J.P. Morgan Securities LLC and Citigroup Global Markets Inc. are leading the deal that will be used with cash on hand to help refinance the company’s existing senior secured credit facility and $400 million of 6.75% senior secured notes due 2019, C$300 million of 7.625% senior secured notes due 2019 and $300 million 8.75% senior second-lien notes due 2020.

The notes redemption is expected to occur on Oct. 6.

Air Canada is a Montreal-based airline company.

Golden Nugget joins calendar

Golden Nugget set a lender call for Thursday to launch a repricing of its $457.6 million of term loan debt that is talked at Libor plus 350 bps with a 1% Libor floor, a par issue price and 101 soft call protection for one year, a source remarked.

The repricing will take the debt down from Libor plus 450 bps with a 1% Libor floor.

The term loan debt is split between a $320.3 million term loan and a $137.3 million delayed-draw term loan.

Signatures are due on Sept. 14, the source added.

Jefferies Finance LLC is leading the deal for the hotel and casino operator.

Versum coming soon

Versum Materials plans to hold a bank meeting at 10:30 a.m.
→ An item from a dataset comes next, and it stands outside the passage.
DFT results

Calculations on RuB (space group P-6m2) (+3.6% biaxial strain in the (11-20) plane) with PET-OMAD-S (machine-learned potential) yield an energy difference ΔE with respect to the unstrained lattice of 47.78 meV per atom and a mean in-plane stress (negative in compression) of 20.83 GPa. With DFT (r2SCAN), we obtain for calcium tungsten oxide (space group I4₁/a) (ε_biax = +1.5% in the (001) plane) an energy difference ΔE with respect to the unstrained lattice of 3.130 meV per atom and a mean in-plane stress (negative in compression) of 2.478 GPa. With WC, we obtain for Ga2AlN3 (space group I-4m2) (+0.8% uniaxial strain along [110]) an energy difference ΔE with respect to the unstrained lattice of 0.386 meV per atom and a uniaxial stress σ (positive in tension) of 1.400 GPa. Calculations on YClBr₂ (space group C2/m) (biaxially strained by +2.25% in the (001) plane, cell otherwise fixed) with PET-MAD-S 1.6+D3(BJ) (machine-learned potential) yield an energy difference ΔE with respect to the unstrained lattice of 3.815 meV per atom and a mean in-plane stress (negative in compression) of 0.775 GPa.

ET in New York on Friday to launch a new loan deal led by Citigroup Global Markets Inc., a market source said.

According to a 10-12B/A filed with the Securities and Exchange Commission on Wednesday, the company plans on getting a $775 million senior secured credit facility, consisting of a $200 million five-year revolver and a $575 million seven-year term loan B, to help fund a distribution in connection with its spin-off from Air Products.

The company will also distribute in-kind to Air Products up to $425 million of unsecured senior notes.
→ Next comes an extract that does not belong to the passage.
formula & functional & energy relative to the initial configuration [eV] \\
\hline
Si(001) with 1 Si removed and 1 C, 1 O and 2 H atoms added (configuration 448725) & PBEsol & -4.00 \\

Versum Materials is a Tempe, Ariz.-based producer of critical materials, including high purity process materials, cleaners and etchants, slurries, organosilanes and organometallics and equipment for the semiconductor and display industries.
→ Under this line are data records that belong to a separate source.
Simulation summary

compound  symmetry  system  method  remark  CBM depth below vacuum [eV]  observed
monoclinic SrScCuTe3  No. 11  (010) slab, film thickness 10.5 Å  r2SCAN meta-GGA  -  3.9  -
orthorhombic RbSr2TaO5  No. 71  (010) slab, film thickness 6.2 Å  r2SCAN meta-GGA  -  2.1  -
rhombohedral ZnPbF6  No. 148  (10-10) slab, film thickness 7.6 Å  DFT (PBEsol)  -  7.8  -
HgZnTe2  Pna21  (100) surface, 7.7 Å film  r2SCAN meta-GGA  -  3.9  -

Consolidated Communications refi

Consolidated Communications set a bank meeting for 10 a.m. ET on Tuesday to launch a $1 billion credit facility that will be used to refinance existing debt, according to a market source.

The facility consists of a $100 million five-year revolver, and a $900 million seven-year term loan B that has 101 soft call protection for six months, the source said.

Commitments are due on Sept. 27.

Wells Fargo Securities LLC is leading the deal.

Secured leverage is 2.8 times, and total leverage is 4.3 times, the source added.

Consolidated Communications is a Mattoon, Ill.-based communications provider.

Neustar on deck

Neustar will host a lenders’ presentation at 11 a.m. ET on Thursday to launch an amendment and extension of its $699 million senior secured credit facility, a market source said.

The facility is comprised of a $200 million revolver, a $199 million term loan A and a $300 million incremental term loan A, the source added.

Morgan Stanley Senior Funding Inc. is leading the deal.

Neustar is a Sterling, Va.-based real-time provider of cloud-based information services.

SIG Combibloc readies call

SIG Combibloc scheduled a lender call for 9:30 a.m. ET on Thursday to launch a loan transaction that is being led by Barclays, according to a market source.

The company currently has a $1,225,000,000 term loan due March 13, 2022 and a €1.05 billion term loan due March 13, 2022, with pricing of Libor/Euribor plus 325 basis points with a 1% floor.

SIG Combibloc is a Switzerland-based supplier of carton packaging and filling machines for beverages and food.

Smart & Final extending

Smart & Final Stores will hold a lender call at 10:30 a.m. ET on Thursday to launch an extension of its $594.9 million senior secured term loan B that currently matures in November 2019, a market source said.

Morgan Stanley Senior Funding Inc. is leading the deal.

Smart & Final is a Commerce, Calif.-based warehouse-style, no membership fee, multi-format retailer serving households and smaller businesses.

Floor & Decor timing

Floor & Decor scheduled a bank meeting for 10:30 a.m. ET in New York on Sept. 14 to launch its senior secured credit facility, according to a market source.

Previously, the deal was expected to launch next week, but a specific date was unavailable.

UBS Investment Bank is leading the debt.

Floor & Decor is an Atlanta-based specialty retailer in the hard surface flooring market.